READING TEXT:
* * * *

An ODMG-compatible Testbed Architecture for Scalable Management and Analysis of Physics Data

Paper: 342
Session: C (talk)
Speaker: Malon, David, Argonne National Laboratory, Argonne
Keywords: ODBMS's, data management, hierarchical storage management, large systems, mass storage


An ODMG-compatible Testbed Architecture for
Scalable Management and Analysis of Physics Data

David M. Malon and Edward N. May
Argonne National Laboratory
9700 South Cass Avenue, Building 900
Argonne, IL 60439 USA


Abstract


This paper describes a testbed architecture for the investigation and
development of scalable approaches to the management and analysis of
massive
amounts of high energy physics data, and summarizes the lessons we have
learned from its implementation. The architecture has two components:
an
interface layer that is compliant with a substantial subset of the
ODMG-93
Version 1.2 specification, and a lightweight object persistence manager
that
provides flexible storage and retrieval services on a variety of single-
and
multi-level storage architectures, and on a range of parallel and
distributed
computing platforms.

* * * *

WHAT THE TASK ASKS: In the abstract on a testbed architecture for physics data, with which specification is the interface layer said to comply in substantial part?

SUPPLIED INFORMATION:
* * * *

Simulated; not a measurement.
{"formula": "Ce6Mg23Si", "space_group": "Fm-3m", "property": "plasma frequency and Fermi velocity", "method": {"name": "r²SCAN", "program": "The DFT code and BoltzTraP2 26.3.1", "known_error": "In our tests on 28 metals, its plasma frequencies missed the measured ones by 13% in the median and were mostly too high, most of all in the magnets Fe and FeSn, at 1.7 and 2.6 times the measured."}, "notes": ["BoltzTraP2 interpolated the bands from 1330 irreducible k-points. The sums over the Fermi surface are at 300 K, without spin–orbit coupling. The plasma frequency is Drude's, unscreened. All electrons are taken to have one mean free path λ, which isn't calculated. Correlations that make electrons heavier are left out.", "These are the figures of the magnetic order that is given, and can change much with that order.", "Where Ce's 4f states lie at the Fermi level, their correlation can make the real velocity and plasma frequency far lower.", "The remaining notes are on the crystal's structure and ground state.", "r²SCAN leaves the 4f electron of trivalent Ce at the Fermi level, which can make an insulator a metal. A partly filled 4f shell has several states in r²SCAN, and a calculation can end in one that is up to 0.1 eV per atom above the lowest.", "r²SCAN can give a metal moments that are too large, or that the real one lacks, and can choose the wrong order."], "caution": "The crystal's structure or ground state is in some doubt; see the notes after the results.", "values": {"plasma_frequency_eV": 1.98, "rms_fermi_velocity_1e5_m_per_s": 2.44, "resistivity_times_mean_free_path_1e-16_ohm_m2": 35.1, "spin_polarisation_of_current_percent": 6}, "structure": {"cell": {"a": 14.574}, "sites": [["Ce", "24e", 0.2962, 0, 0], ["Mg", "4a", 0, 0, 0], ["Mg", "24d", 0, 0.25, 0.25], ["Mg", "32f", 0.122, 0.122, 0.122], ["Mg", "32f", 0.3284, 0.3284, 0.3284], ["Si", "4b", 0.5, 0.5, 0.5]], "relaxed_in": "r²SCAN", "starting_structure": "a measured one from the Crystallography Open Database"}, "ground_state": {"method": "r²SCAN", "program": "dft", "energy_above_hull_meV_per_atom": 0, "magnetic_order": "ferromagnetic", "kind_of_order_is_decided_in_this_method": false}, "notes_on_the_results": {"notes": ["The mean plasma frequency is 1.45 eV for the majority spin and 1.36 eV for the minority spin, which add in squares. In these sums the two spins have 0.41 and 0.24 states per eV and atom, with root-mean-square velocities of 2.24 and 2.75 × 10⁵ m/s. With one relaxation time, the current's spin polarisation is 6%, in favour of the majority spin.", "The remaining notes are on the crystal's structure and ground state.", "The magnetic order is undecided, since the lowest states are too close to rank with confidence."]}, "run_times": {"this_property": ["r²SCAN single point with band energies, 16 runs (30 atoms, 128 k-points, spin-polarised): from 86 s (bands at 10 k-points) to 8.8 min (bands at 444 k-points) on 16 vCPUs (AMD EPYC), summing to 82 min.", "BoltzTraP2, band interpolation and Boltzmann transport, 7 runs (30 atoms): from 6 s (29 bands, 10 irreducible k-points) to 87 s (31 bands, 1,330 irreducible k-points) on 4 vCPUs (AMD EPYC), summing to 2.5 min.", "Together these used 22 vCPU-hours."]}}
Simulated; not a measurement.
{"formula": "In2AlSb3", "space_group": "I-4m2", "property": "barrier to an atom's migration", "of": {"atom": "Sb", "mechanism": "interstitial", "path": "the easiest"}, "method": {"name": "HSE06 in a supercell, on paths from nudged elastic bands in the learned potential PET-MAD", "program": "The DFT code, with UPET 0.3.1 and ASE 3.30 for the paths", "known_error": "In our tests on 21 barriers of charged defects in insulators, nearly all of them vacancies, HSE06 missed the measured one by 0.16 eV on average and was too low in 17, where r²SCAN missed by 0.13 eV; none of those defects was neutral."}, "notes": ["The barrier is the least energy, above the lowest form of one isolated interstitial, at which the hops that were found join into an endless path. The energy to make the interstitial, its binding to other defects, and zero-point motion are left out.", "The supercell has 54 atoms and repeats every 13.6 Å, with the crystal's lattice held. The supercell is neutral, but its interstitial may pass charge to the crystal's bands, and a real one may be charged. The lattice is r²SCAN+rVV10's, and HSE06's own could give another barrier. Nothing is added to HSE06 for the dispersion forces that the ground state's method has.", "The potential's own figures, the hops' lengths and the size corrections come from structures that the learned potential PET-MAD relaxed and DFT didn't. The potential was trained on r²SCAN.", "Each energy has its own size correction, for the strain between the defect and its periodic copies, which the potential finds in a cell of 324 atoms.", "HSE06 samples the supercell's whole zone with a mesh of 4 k-points.", "For such a defect a potential can be much farther from DFT than for a simple ion in a salt.", "An element's sites are numbered in the order in which the structure lists them.", "The search follows a limited number of forms and hops, and can miss a lower path.", "Fixed settings of the search for hops, unless a run says otherwise: BFGS relaxes the defect's forms to 0.015 eV/Å or for 150 steps, whichever comes first. Each hop is first relaxed halfway along, in up to 5 of the roomiest ways past the atoms in between. Only hops that may bear on a barrier, and a few more, get a band, by one of those ways. Another way gets one only if its middle lies below that band's top, so a lower way can be missed. A band starts with 5 to 9 images between its ends, and has springs of 1 eV/Å² and the improved tangent. FIRE moves it to 0.3 eV/Å or for 25 steps, and then, with its top image climbing and looser limits for the others, to 0.04 eV/Å or for 80 steps. A band that passes a resting place is split there. A top image that hasn't settled is then moved on its own, by BFGS. A hop is given up if its ends relax to other places, if over 0.12 eV/Å is left on its top image, or if an atom jumps over 2.2 Å between images. In a larger cell BFGS relaxes each form and saddle to 0.01 eV/Å or for 110 steps, with a saddle kept from moving along its unstable mode, or along its band if none is found. It counts as lost there if its fastest atom's distance to one of its 4 nearest neighbours changes by over 0.3 Å. Any band still running 120 minutes into the search is stopped, and so is any relaxation at 180 minutes.", "Fixed settings of the denser bands in PET-MAD: up to 12 hops that still have no saddle, and may decide the easiest path or the barrier that was asked for, get such bands from two starts, and keep the lower. Those have 7 to 35 images between their ends, whatever number the run has set, and springs of 5 eV/Å². FIRE moves them whole for up to 250 steps, and only then do their top images climb, by BFGS. They are given up 220 minutes into the search, and in this potential the search's other two limits on time are 180 minutes longer than usual.", "Fixed settings of DFT's correction of a hop: it takes up to 10 quasi-Newton steps, which start from the potential's force constants and move no atom over 0.2 Å. They end once the next is predicted to change the energy by under 0.02 eV, or 0.06 after the last that is allowed, and that change is added. A saddle whose first forces reach 0.15 eV/Å (rms) is also tested by a step off it, if any step is left. HSE06 takes its own such steps after the semilocal functional's, from that one's geometry and force constants wherever it has settled the cell.", "The values leave out spin–orbit coupling.", "The remaining notes are on the crystal's structure and ground state.", "Without spin–orbit coupling, a narrow gap in r²SCAN+rVV10 of a compound of Sb, Te, Hg or Tl can be too wide as well as too narrow.", "With spin–orbit coupling a gap in r²SCAN+rVV10 is usually too narrow, so it needn't be nearer the real one than the gap without."], "structure": {"cell": {"a": 4.519, "c": 19.214}, "sites": [["In", "4e", 0, 0, 0.3365], ["Al", "2a", 0, 0, 0], ["Sb", "2c", 0, 0.5, 0.25], ["Sb", "4f", 0, 0.5, 0.5762]], "relaxed_in": "r²SCAN+rVV10", "starting_structure": "a calculated one, made by putting other elements into a structure from the Materials Project or the Crystallography Open Database and relaxing it with the learned potential PET-OMat"}, "values": {"barrier_eV": 0.33, "path_crosses_the_crystal": "along a, or along a like direction in a separate row", "hops_calculated_in_DFT": [{"between": "form A and form A", "atoms_move_by_Å": [2.28, 2.28], "saddle_above_the_lowest_form_eV": 0.32}, {"between": "form A and form C", "atoms_move_by_Å": [2.44, 1.69], "saddle_above_the_lowest_form_eV": 0.33}, {"between": "form A and form C", "atoms_move_by_Å": [1.99, 1.69], "saddle_above_the_lowest_form_eV": 0.33}], "energy_above_the_lowest_form_eV": {"the form that turned up along a path": 0.0, "form A": 0.24, "form C": 0.27}, "neighbours_of_the_atom_that_moves_farthest": {"at_the_limiting_saddle": "2 Al at 2.53 to 2.71 Å and 2 Sb at 2.79 to 3.21 Å", "nearest_other_atom_there": "Sb at 3.51 Å", "nearest_Al_there_had_they_not_moved": "2.12 to 2.51 Å"}, "size_correction_in_the_barrier_eV": 0.01, "by_the_learned_potential_alone": {"barrier_eV": 0.46, "energies_along_the_limiting_hop_without_size_correction_eV": [0.18, 0.2, 0.28, 0.3, 0.45, 0.29, 0.2], "limiting_hop_bows_by_Å": 0.7}}, "ground_state": {"method": "r²SCAN+rVV10", "program": "dft", "energy_above_hull_meV_per_atom": 8, "magnetic_order": "none"}, "notes_on_the_results": {"notes": ["As the potential relaxes it, without DFT, the interstitial can rest in several forms. The lowest turned up only along one of the paths, and is a pair of Sb atoms 2.77 Å apart, in place of one on a site of Sb2. Form A, which is 0.10 eV higher, is at (0.19, 0.40, 0.44), with 1 Al at 2.54 Å and 2 Sb at 2.74 to 2.94 Å. Form B, which is 0.31 eV higher, is a pair of Sb atoms 2.80 Å apart, in place of one on a site of Sb1. Form C, which is 0.24 eV higher, is a pair of Sb atoms 2.78 Å apart, in place of one on a site of Sb2. Form D, which is 0.23 eV higher, is at (0.50, 0.20, 0.24), with 1 In at 2.70 Å and 2 Sb at 2.81 Å.", "For comparison, r²SCAN+rVV10 by the DFT code puts the limiting saddle 0.32 eV above the same form of the interstitial, with the same correction for the cell's size, where HSE06 has 0.33.", "The supercell's net moment is 0.5 μB with the interstitial at rest, and 0.5 at the saddle. Each was started from one pattern of spins, and other states of the spins or orbitals, which weren't searched, could shift the barrier.", "On the interstitial and the saddle as r²SCAN+rVV10 had relaxed them, HSE06 found forces of 0.03 and 0.05 eV/Å (rms), for which the change from relaxing, under 0.02 eV, was only estimated.", "Of 40 candidate hops, the potential has a finished band for 33. The search dropped 2 of the 40 beforehand, for lying over about 5 eV halfway or for sliding to another resting place. With no correction for the cell's size, it has the limiting hop's top at 0.45 eV. The lowest hops that this calculation left to the potential are one from form D to form D, of 1.37 Å, with its top at 0.30 eV; one from form D to form D, of 1.85 Å in the ab plane, at 0.30 eV; one from form A to form A, of 2.78 Å along a, at 0.41 eV. Those with no finished band include one from form A to form A, in which 2 atoms move, by 2.28 and 2.28 Å, whose roughly relaxed middle lies at 0.51 eV.", "In the supercell the potential has 0.46 eV for the saddle that limits its own easiest path, and on the same structures, with no atom moved, a second potential, PET-OMat, has 0.29 eV."]}, "run_times": {"this_property": ["HSE06 single point (6 atoms, 75 k-points): 15 s on 16 vCPUs (AMD EPYC).", "HSE06 single point, 6 runs (55 atoms, 4 k-points, spin-polarised): 1.9 to 3.3 min each on 32 vCPUs (AMD EPYC), summing to 14 min.", "r²SCAN+rVV10 single point (6 atoms, 75 k-points): 6 s on 4 vCPUs (AMD EPYC).", "r²SCAN+rVV10 single point, 12 runs (55 atoms, 4 k-points, spin-polarised): 26 to 39 s each on 16 vCPUs (AMD EPYC), summing to 6.4 min.", "The learned potential PET-MAD, relaxations and nudged elastic bands for an interstitial's hops, then single points of the smaller cell in PET-OMat (55 atoms, at least 33 paths, minima and saddles relaxed again with 325 atoms): 2.5 h on 16 vCPUs (AMD EPYC).", "The learned potential PET-MAD, finite-difference Hessian to precondition DFT's steps, 6 runs (55 atoms): 30 to 31 s each on 4 vCPUs (Intel Xeon), summing to 3.0 min.", "Together these used 49 vCPU-hours."]}}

* * * *

RESPONSE TO THIS TASK: The ODMG-93 Version 1.2 specification.